Some pieces of literature are so powerful that they leave an imprint. Either it is the plot that moves us, or certain characters that we fall in love with, or some phrases that stick to us.
At times, these phrases become part of our vocabulary. Or we hear them so often in the popular culture that we tend to adopt them. Whatever may be the case, most of these are popularised by cinema but have their roots in literature.
So here is a list of popular expressions that originated from pieces of literature.
- Catch 22 from Catch-22
Dictionary.com , an online dictionary describes “Catch 22” as a “situation in which a person is frustrated by a paradoxical rule or set of circumstances that preclude any attempt to escape from them”.
The term was coined by Joseph Heller, an American author in his 1962 novel’s titled Catch 22 with a backdrop of the WWII. The situation can be explained as follows, a bomber pilot in the novel wants to get out his duty by claiming that he is insane but the very action would mean the awareness of the fact that he is insane, thus implying that he is actually sane.

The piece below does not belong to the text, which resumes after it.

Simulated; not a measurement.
{"formula": "BAs", "space_group": "F-43m", "property": "a dopant's or impurity's charge states, levels and formation energy", "of": {"defect": "Ta on B's site"}, "series": ["Guests on B's site in BAs (F-43m)", "Ta on B's site in different crystals"], "results": {"r²SCAN": {"method": {"name": "r²SCAN supercell at one k-point, searched from several starting structures in PBEsol, corrected for its size, and set against HSE06's band edges, with the energies of the states that are stable or nearly so from a larger supercell of 128 atoms at four k-points", "program": "VASP 6.6.1 for the supercells and the alignment of the band edges, and our DFT code for the host's permittivities, gap in HSE06 and competing phases, with our own scripts for the search, the relaxations and the size correction", "known_error": "As it's run here, against 33 measured levels of 4d and 5d metals on a site (21 in Si or Ge), this method was 0.18 eV off on average, or 14% of the gap (35% at worst), and mostly too high, where guessing mid-gap is 26% off. Any that it didn't find in the gap (5) count as at its edge. That passed our mark. The tests of the method as it's run here weren't blind: the calculation, and our rules for which values count, were refined after results on those cases had been seen, though nothing was fitted to them. Formation energies were checked only for 8 interstitial 3d metals in Si, and were 0.43 eV (16%) from measured ones on average, and mostly too low.", "formation_energies": "They are VASP's, all lowered by 0.10 eV, which is our DFT code's difference from it on single points at a charge of 0, each with its own elements. That is because VASP's PAW files here are lighter."}, "values": {"host_band_gap_in_HSE06_eV": 1.83, "stable_charges": [2, 1, 0, -1, -2], "transition_levels": [{"charges": "+2/+1", "above_valence_band_eV": 0.2, "below_conduction_band_eV": 1.63}, {"charges": "+1/0", "above_valence_band_eV": 0.77, "below_conduction_band_eV": 1.06}, {"charges": "0/-1", "above_valence_band_eV": 1.27, "below_conduction_band_eV": 0.55}, {"charges": "-1/-2", "above_valence_band_eV": 1.82, "below_conduction_band_eV": 0.01}], "formation_energy_with_fermi_level_at_valence_band_top_eV": {"+2": 5.65, "+1": 5.84, "0": 6.61, "-1": 7.89, "-2": 9.71, "-3": 12.49}, "formation_energy_with_fermi_level_in_mid_gap_eV": 6.61, "growth_for_these_energies": {"favours_the_defect": "most", "chemical_potentials_from_elements_at_0_K_eV": {"Ta": -1.83, "B": -0.24}, "in_equilibrium_with": ["the phases into which the crystal would decompose, in its place", "elemental As", "solid B₆As from the Materials Project", "solid Ta₅B₁₂ from our own calculations"]}, "unpaired_electrons": {"+2": 0, "+1": 1, "0": 0, "-1": 1, "-2": 0}, "capture_of_a_carrier": {"check_of_the_relaxation_energy": {"method": "r²SCAN in VASP, on its own structures, corrected for each cell's size", "in_the_first_supercell_at_one_k_point_eV": 0.09, "in_128_atoms_with_four_k_points_eV": 0.01, "note": "If the defect's level is nearly degenerate, those four can hide a real Jahn–Teller distortion, and that cell's value may itself be too low."}, "doubt": "In r²SCAN a larger supercell with four k-points makes the relaxation energy 89% lower. If the defect's level is nearly degenerate, those four can hide a real Jahn–Teller distortion, and that cell's value may itself be too low. Neither cell's value is known to be right. This capture's own is the first cell's, so it and the distance, Huang–Rhys factor, barrier and emission that go with it can't be trusted. The zero-phonon line doesn't depend on it.", "charge_before": 1, "captures": "electron", "zero_phonon_line_eV": 1.06, "relaxation_energy_eV": 0.09, "mean_phonon_energy_meV": 45, "huang_rhys_factor": null, "classical_barrier_to_nonradiative_capture_eV": null, "emission_peak_if_radiative_eV": null, "emission_width_at_300_K_eV": null}}, "bader_charges": {"method": "Bader's partition of r²SCAN's density in our DFT code, on VASP's structures and spins, in units of e. They are usually much smaller than formal charges.", "by_the_cell's_charge": {"+2": {"guest": 1.47, "atom_that_it_replaces": 0.21, "nearest_neighbours": [{"element": "B", "count": 3, "mean_charge": -0.21, "in_the_perfect_crystal": 0.21}, {"element": "As", "count": 6, "mean_charge": -0.26, "in_the_perfect_crystal": -0.21}]}, "+1": {"guest": 1.37, "atom_that_it_replaces": 0.21, "nearest_neighbours": [{"element": "B", "count": 3, "mean_charge": -0.19, "in_the_perfect_crystal": 0.21}, {"element": "As", "count": 6, "mean_charge": -0.28, "in_the_perfect_crystal": -0.21}]}, "0": {"guest": 1.27, "atom_that_it_replaces": 0.21, "nearest_neighbours": [{"element": "B", "count": 3, "mean_charge": -0.17, "in_the_perfect_crystal": 0.21}, {"element": "As", "count": 5, "mean_charge": -0.29, "in_the_perfect_crystal": -0.21}]}, "−1": {"guest": 1.19, "atom_that_it_replaces": 0.21, "nearest_neighbours": [{"element": "B", "count": 3, "mean_charge": -0.15, "in_the_perfect_crystal": 0.21}, {"element": "As", "count": 3, "mean_charge": -0.31, "in_the_perfect_crystal": -0.21}]}, "−2": {"guest": 1.13, "atom_that_it_replaces": 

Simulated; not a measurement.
{"material": "amorphous SiO₂/largely crystalline HfO₂ with an oxide layer of 75% P and 25% Nd", "family": "dipole layers between amorphous silica and largely crystalline hafnia", "design": {"dopant": "P", "codopant": "Nd", "share": 25}, "added_cations_1e14_per_cm2": {"Nd": 1.81, "P": 5.44}, "method": "Learned potentials made this structure. NEP89 quenched the two films, and PET-MAD relaxed them, and then, with every mass set to 25 u, melted the middle of the stack at 5000 K, held it at 3200 K for 4.5 ps, cooled it to 1400 K in 9 ps and then to 100 K, and relaxed it. r²SCAN in our DFT code at 500 eV (PAW, Γ point, dipole correction) then relaxed it for up to 12 steps, towards 0.12 eV/Å. Atoms tagged 0 stayed where the potentials put them, and those tagged 2 moved as one body. The undoped stacks' and crystalline oxides' values were calculated beforehand in our DFT code, with the same PAW files. A threshold shift is the vacuum step of a blank, which is the same stack with a layer of HfO₂, less this stack's. The learned potential is poor for open 4f shells, so it melted La in place of Nd, and only the DFT relaxation tells the two apart. There Nd is trivalent, with its 4f electrons held in the core, so their levels are left out of the gap. In trials with P alone, no chain of bonds joined the silica to the hafnia in 3 of 16 cells. The shift of such a cell is that of two separate faces with the oxide between them, and not of a bonded gate stack.", "check_against_measurements": "This method missed its check: for six elements, differences between mean shifts were 0.32 V off, where 0.25 was allowed and predicting no change gives 0.44. That supports a large change's direction, and not its size. The other quantities are unchecked. No measured shift was compared for Nd. No measured shift was compared for P.", "limits": "There is no silicon channel, gate metal or fixed charge, and the layer was put at the interface by hand. The potentials have no explicit long-range electrostatics. PET-MAD's energies favour large dipoles more than r²SCAN's do, so it probably exaggerates differences between layers. The slab's free faces can set its gap. The melt's height is fixed by an assumed volume for each oxide, which the added thickness mostly repeats.", "note": "This is one small glass. Its step scatters from glass to glass by 0.6 to 1.2 V, depending on the layer, so only the mean of many is a prediction. A state's shares are as our DFT code divides it among the atoms, and another division would give other shares.", "caution": "Some of these results are doubtful; see the notes after them.", "zero_of_the_shifts": "The blank only adds HfO₂ to HfO₂, which should shift nothing, yet its vacuum step lies 0.26 ± 0.05 V from that of the stack with no layer, for an unknown cause. So the zero of these shifts is unsure by about that much, and those from the blank were mostly more negative than the measured ones.", "threshold_shift_of_all_cells_V": {"mean": -0.706, "standard_error": 0.099, "cells": 126, "mean_from_the_stack_with_no_layer": -0.432}, "r2SCAN": {"vacuum_step_hafnia_less_silica_eV": -1.04, "slab_gap_eV": 4.211, "highest_filled_state_shares": {"Si": 0.0, "O": 0.95, "Hf": 0.04, "P": 0.0, "Nd": 0.01}, "lowest_empty_state_shares": {"Si": 0.0, "O": 0.41, "Hf": 0.59, "P": 0.0, "Nd": 0.0}, "threshold_shift_V": -0.503, "largest_force_left_eV_per_angstrom": 1.977, "dopants": {"Nd": {"effective_coordination_number": 5.74, "oxygen_bond_angstrom": 2.366, "share_of_its_oxygens_on_Si": 0.17, "share_of_its_oxygens_on_Hf": 0.5}, "P": {"effective_coordination_number": 3.88, "oxygen_bond_angstrom": 1.527, "share_of_its_oxygens_on_Si": 0.05, "share_of_its_oxygens_on_Hf": 0.52}}, "Si_O_Si_bridges": 47, "oxygens_on_one_Si": 2, "O_O_bonds": 0}, "structure_from_the_learned_potentials": {"cell_angstrom": [10.5, 10.5, 30.0], "elements": "Si O Si Si Si O O O O Si O O Si O O O O O Si O O Si O O Si Si O Si O Si O O O O Si O O Si O Si O O O Si Si O Si Si Si O Si O O O Si O O O O O O O O Si O O O O O Si O O Hf O Hf O O O O O O Hf O O O Hf Hf O Hf O O Hf Hf Hf O O Hf O Hf O O Hf Hf Hf O Hf O O O Hf O O Hf Hf Hf O O O O O O Hf O O Hf O O O O O O O O O O Hf O O Hf Hf O O O O P P O P Nd P P O O O O O O O O O O O O O P O Nd O O O", "tags": "00001001110001000001110011011001110110111000011011000011100110111100100022121212221221212222211121112112212222112212212112211122222111111211111111111111111111111111111111", "positions_angstrom": [[8.664, 9.329, 6.135], [10.185, 8.838, 6.074], [7.684, 6.596, 5.988], [7.259, 2.282, 8.414], [8.943, 8.517, 11.009], [2.057, 10.131, 6.056], [5.978, 1.662, 7.62], [2.774, 5.241, 10.852], [3.77, 7.53, 11.715], [2.787, 2.376, 8.996], [9.453, 3.037, 5.141], [3.985, 9.291, 7.531], [4.941, 5.082, 6.161], [10.421, 0.156, 9.313], [10.035, 4.465, 7.39], [1.264, 8.725, 8.119], [8.048, 9.364, 7.655], [1.68, 3.224, 8.187], [7.469, 8.053, 8.454], [3.349, 9.965, 12.623], [3.573, 7.259, 9.226], [1.91, 10.233, 13.386], [6.226, 5.941, 5.645], [8.746, 0.332, 5.524], [5.265, 4.384, 9.102], [3.868, 6.374, 10.563], [8.416, 2.32, 7.298], [9.239, 0.8, 10.259], [4.148, 3.21, 9.265], [5.539, 1.998, 6.074], [4.389, 0.881, 5.804], [7.843, 2.111, 14.854], [10.29, 8.201, 10.164], [7.889, 1.359, 9.582], [3.386, 0.126, 6.845], [2.147, 1.963, 10.428], [0.439, 4.965, 9.835], [2.026, 5.938, 6.008], [8.794, 10.112, 11.274], [3.458, 9.086, 11.276], [6.739, 3.692, 9.033], [6.88, 1.986, 5.151], [7.811, 8.13, 5.386], [4.512, 8.522, 8.832], [0.859, 4.606, 8.304], [9.981, 2.012, 11.024], [1.0, 2.18, 11.548], [1.22, 8.806, 6.498], [1.228, 5.093, 11.254], [5.207, 5.477, 10.316], [9.922, 4.499, 5.761], [8.8, 5.603, 5.366], [1.813, 5.718, 7.609], [5.887, 7.891, 8.313], [0.151, 7.52, 13.026], [1.085, 3.71, 12.106], [6.032, 3.4, 19.045], [4.932, 5.23, 7.764], [3.539, 5.602, 5.542], [2.039, 9.397, 10.528], [8.521, 9.787, 15.769], [0.9, 5.006, 5.245], [4.602, 9.465, 10.169], [0.789, 9.283, 9.519], [7.754, 8.013, 10.045], [0.848, 6.368, 12.146], [4.967, 3.49, 5.85], [1.839, 7.519, 5.755], [0.966, 8.915, 13.18], [8.409, 1.913, 5.727], [7.998, 6.759, 7.602], [3.024, 1.074, 8.088], [6.226, 5.19, 23.333], [7.338, 3.441, 23.043], [1.984, 8.471, 18.307], [10.059, 10.438, 22.845], [0.673, 8.649, 21.189], [7.668, 1.692, 24.857], [8.877, 1.277, 20.748], [4.86, 1.688, 24.809], [10.058, 3.434, 22.841], [3.562, 10.438, 24.432], [8.412, 3.867, 19.803], [2.09, 10.437, 23.04], [7.34, 10.443, 23.043], [1.696, 5.371, 19.522], [0.974, 1.688, 23.322], [0.17, 9.409, 18.154], [0.976, 8.688, 23.325], [2.418, 8.689, 24.855], [2.417, 1.69, 24.848], [8.814, 3.438, 24.43], [0.976, 5.187, 23.323], [0.02, 10.435, 20.334], [2.909, 6.995, 19.282], [9.181, 7.768, 12.411], [6.227, 8.692, 23.331], [3.488, 9.13, 17.303], [9.824, 7.192, 20.757], [1.067, 3.474, 19.433], [4.81, 10.441, 22.849], [4.328, 6.718, 20.813], [4.231, 10.353, 20.839], [8.813, 10.44, 24.432], [7.67, 5.189, 24.859], [2.101, 1.769, 18.805], [10.112, 1.689, 24.801], [4.86, 5.189, 24.808], [2.088, 6.938, 23.041], [6.224, 1.691, 23.332], [5.527, 6.708, 19.237], [0.083, 1.335, 18.764], [3.562, 6.937, 24.433], [3.56, 3.438, 24.432], [8.809, 8.987, 17.702], [10.057, 6.937, 22.841], [4.86, 8.688, 24.805], [8.868, 9.102, 20.07], [2.417, 5.188, 24.854], [1.437, 7.421, 16.53], [2.211, 10.313, 19.528], [8.816, 6.938, 24.433], [7.67, 8.694, 24.858], [0.892, 1.601, 21.249], [4.908, 3.395, 20.773], [0.335, 6.847, 19.097], [4.809, 6.938, 22.848], [10.112, 5.186, 24.798], [4.809, 3.438, 22.85], [2.089, 3.44, 23.036], [10.112, 8.683, 24.801], [3.336, 4.892, 20.667], [3.6, 8.576, 21.121], [5.809, 5.168, 21.293], [6.017, 1.599, 21.207], [4.866, 10.466, 17.27], [0.352, 5.245, 21.15], [7.338, 6.942, 23.048], [7.286, 0.088, 20.222], [10.046, 3.041, 20.716], [2.233, 0.19, 14.874], [7.919, 0.224, 18.236], [3.409, 1.48, 17.296], [1.058, 2.832, 16.645], [7.427, 3.854, 18.638], [6.485, 1.528, 14.58], [7.285, 7.809, 18.11], [0.176, 6.762, 16.028], [9.369, 1.575, 16.664], [1.592, 4.258, 16.407], [7.169, 9.291, 15.044], [0.042, 6.85, 14.5], [3.523, 1.967, 20.265], [7.292, 5.354, 18.127], [6.737, 0.019, 14.085], [5.39, 0.029, 19.16], [9.412, 7.224, 16.667], [7.942, 6.574, 20.194], [1.271, 1.111, 12.732], [2.349, 4.779, 17.62], [2.448, 4.279, 15.166], [6.121, 9.318, 16.178], [7.966, 3.129, 17.452], [5.622, 1.4, 15.897], [7.009, 6.638, 19.002], [0.281, 5.174, 16.25], [3.419, 2.122, 14.945], [5.527, 2.199, 13.63], [6.168, 9.161, 21.17], [7.285, 8.052, 14.297]]}, "structure_after_r2SCAN": {"cell_angstrom": [10.5, 10.5, 30.0], "elements": "Si O Si Si Si O O O O Si O O Si O O O O O Si O O Si O O Si Si O Si O Si O O O O Si O O Si O Si O O O Si Si O Si Si Si O Si O O O Si O O O O O O O O Si O O O O O Si O O Hf O Hf O O O O O O Hf O O O Hf Hf O Hf O O Hf Hf Hf O O Hf O Hf O O Hf Hf Hf O Hf O O O Hf O O Hf Hf Hf O O O O O O Hf O O Hf O O O O O O O O O O Hf O O Hf Hf O O O O P P O P Nd P P O O O O O O O O O O O O O P O Nd O O O", "tags": "00001001110001000001110011011001110110111000011011000011100110111100100022121212221221212222211121112112212222112212212112211122222111111211111111111111111111111111111111", "positions_angstrom": [[8.664, 9.329, 6.135], [10.185, 8.838, 6.074], [7.684, 6.596, 5.988], [7.259, 2.282, 8.414], [8.889, 8.532, 11.008], [2.057, 10.131, 6.056], [5.978, 1.662, 7.62], [2.7, 5.321, 10.902], [3.785, 7.536, 11.722], [2.78, 2.368, 9.006], [9.453, 3.037, 5.141], [3.985, 9.291, 7.531], [4.941, 5.082, 6.161], [10.421, 0.149, 9.325], [10.035, 4.465, 7.39], [1.264, 8.725, 8.119], [8.048, 9.364, 7.655], [1.68, 3.224, 8.187], [7.469, 8.053, 8.454], [3.294, 9.893, 12.667], [3.574, 7.254, 9.23], [1.911, 10.154, 13.474], [6.226, 5.941, 5.645], [8.746, 0.332, 5.524], [5.251, 4.378, 9.105], [3.855, 6.382, 10.583], [8.416, 2.32, 7.298], [9.258, 0.809, 10.281], [4.135, 3.205, 9.264], [5.539, 1.998, 6.074], [4.389, 0.881, 5.804], [6.474, 2.358, 15.015], [10.257, 8.205, 10.191], [7.935, 1.423, 9.603], [3.386, 0.126, 6.845], [2.157, 1.933, 10.447], [0.423, 4.954, 9.842], [2.026, 5.938, 6.008], [8.749, 10.121, 11.252], [3.443, 9.08, 11.292], [6.732, 3.7, 9.008], [6.88, 1.986, 5.151], [7.811, 8.13, 5.386], [4.512, 8.522, 8.832], [0.859, 4.606, 8.304], [10.049, 1.909, 11.158], [1.073, 2.166, 11.624], [1.22, 8.806, 6.498], [1.16, 5.13, 11.294], [5.164, 5.446, 10.332], [9.922, 4.499, 5.761], [8.8, 5.603, 5.366], [1.813, 5.718, 7.609], [5.887, 7.891, 8.313], [-0.025, 7.544, 13.081], [1.092, 3.72, 12.122], [4.522, 3.12, 19.09], [4.932, 5.23, 7.764], [3.539, 5.602, 5.542], [2.025, 9.382, 10.535], [7.173, 9.898, 15.738], [0.9, 5.006, 5.245], [4.573, 9.474, 10.166], [0.78, 9.266, 9.532], [7.722, 8.006, 10.041], [0.67, 6.346, 12.235], [4.967, 3.49, 5.85], [1.839, 7.519, 5.755], [0.83, 8.943, 13.158], [8.409, 1.913, 5.727], [7.998, 6.759, 7.602], [3.024, 1.074, 8.088], [4.646, 4.994, 23.348], [5.758, 3.244, 23.057], [0.648, 8.294, 18.787], [8.479, 10.242, 22.86], [-0.804, 8.458, 21.169], [6.088, 1.495, 24.871], [7.325, 1.14, 20.649], [3.279, 1.492, 24.823], [8.478, 3.237, 22.855], [1.982, 10.241, 24.446], [6.784, 3.797, 20.004], [0.509, 10.241, 23.054], [5.759, 10.246, 23.058], [0.16, 5.055, 19.523], [-0.606, 1.491, 23.336], [-1.272, 9.026, 18.436], [-0.604, 8.492, 23.339], [0.837, 8.492, 24.869], [0.837, 1.494, 24.862], [7.234, 3.242, 24.444], [-0.604, 4.99, 23.337], [-1.533, 10.251, 20.294], [1.509, 6.509, 19.215], [9.014, 7.812, 12.437], [4.647, 8.496, 23.346], [1.99, 8.994, 17.577], [8.326, 7.014, 20.777], [-0.627, 3.216, 19.448], [3.23, 10.244, 22.863], [2.854, 6.463, 20.753], [2.769, 10.188, 20.768], [7.233, 10.244, 24.446], [6.09, 4.993, 24.873], [0.602, 1.59, 18.908], [8.531, 1.492, 24.816], [3.28, 4.993, 24.822], [0.508, 6.742, 23.055], [4.643, 1.495, 23.346], [4.14, 6.89, 19.27], [-1.289, 0.992, 18.589], [1.982, 6.741, 24.447], [1.98, 3.242, 24.446], [7.481, 8.822, 17.565], [8.477, 6.74, 22.856], [3.28, 8.491, 24.819], [7.318, 8.922, 20.221], [0.837, 4.991, 24.868], [0.269, 7.236, 16.942], [0.722, 10.222, 19.712], [7.236, 6.742, 24.447], [6.09, 8.498, 24.873], [-0.717, 1.433, 21.26], [3.386, 3.17, 20.806], [-1.147, 6.545, 19.175], [3.229, 6.742, 22.862], [8.532, 4.99, 24.812], [3.229, 3.242, 22.864], [0.509, 3.243, 23.051], [8.532, 8.487, 24.815], [1.837, 4.578, 20.664], [2.034, 8.36, 20.775], [4.295, 4.987, 21.269], [4.488, 1.366, 21.236], [3.272, 10.32, 17.091], [-1.122, 5.034, 21.22], [5.758, 6.745, 23.063], [5.77, -0.11, 20.149], [8.432, 2.89, 20.806], [2.194, -0.105, 15.054], [6.571, -0.011, 18.233], [1.869, 1.406, 17.345], [-0.633, 2.77, 16.183], [5.889, 3.691, 18.779], [5.132, 1.76, 14.758], [6.116, 7.469, 17.938], [-0.813, 6.834, 15.997], [7.876, 1.532, 16.73], [0.067, 4.128, 16.257], [5.832, 9.479, 14.961], [-0.309, 6.995, 14.568], [2.012, 1.758, 20.374], [5.592, 5.141, 18.227], [5.397, 0.3, 14.161], [3.885, -0.078, 19.03], [8.376, 7.452, 16.212], [6.462, 6.422, 20.199], [1.43, 1.239, 12.959], [0.718, 4.332, 17.622], [1.084, 4.272, 15.17], [4.779, 9.333, 16.096], [6.586, 3.02, 17.669], [4.294, 1.55, 16.077], [5.574, 6.524, 18.986], [-1.08, 5.251, 16.08], [2.207, 2.276, 15.13], [4.149, 2.47, 13.839], [4.585, 9.024, 21.159], [6.025, 8.378, 14.033]]}, "notes_on_the_results": {"known_limit": "Where our DFT code holds a lanthanide's 4f shell in the core, it uses pslibrary's PAW files with an added f projector. That projector was set by agreement with VASP, so a repeat in VASP isn't wholly independent. "}, "run_times": ["melt and quench of 2 cells with the learned potential PET-MAD, 64 runs (170 atoms): 2,519 to 5,143 s each on 4 vCPUs (AMD EPYC, Intel Xeon).", "r²SCAN relaxation in our DFT code, 127 runs (170 atoms): 147 to 1,183 s each on 16 vCPUs (AMD EPYC, Intel Xeon).", "HSE06 single point in our DFT code, 4 runs (170 atoms): 701 to 963 s each on 16 vCPUs (Intel Xeon).", "r²SCAN relaxation in our DFT code (170 atoms): 905 s on 16 vCPUs (Intel Xeon)."]}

A modern example is “a person can’t get a job without experience, but can’t get experience without a job”. A classic Catch 22 situation!
- I don’t give a damn from Gone With the Wind
This phrase was popularised by the 1939 film “Gone With the Wind” which is an adaptation of Margaret Mitchell’s first and last novel by the same name. The phrase in the movie “Frankly, my dear, I don’t give a damn” became the number one movie line according to a survey and also the most recognised line in cinema. However, the original phrase in the Pulitzer Prize-winning novel is “My dear, I don’t give a damn.” The novel is set against the backdrop of the American Civil War and highlights the struggles of war concentrating on its protagonist Scarlett O’Hara and her struggle to survive.
- Prepare to die from The Princess Bride
“Hello. My name is Inigo Montoya. You killed my father. Prepare to die.”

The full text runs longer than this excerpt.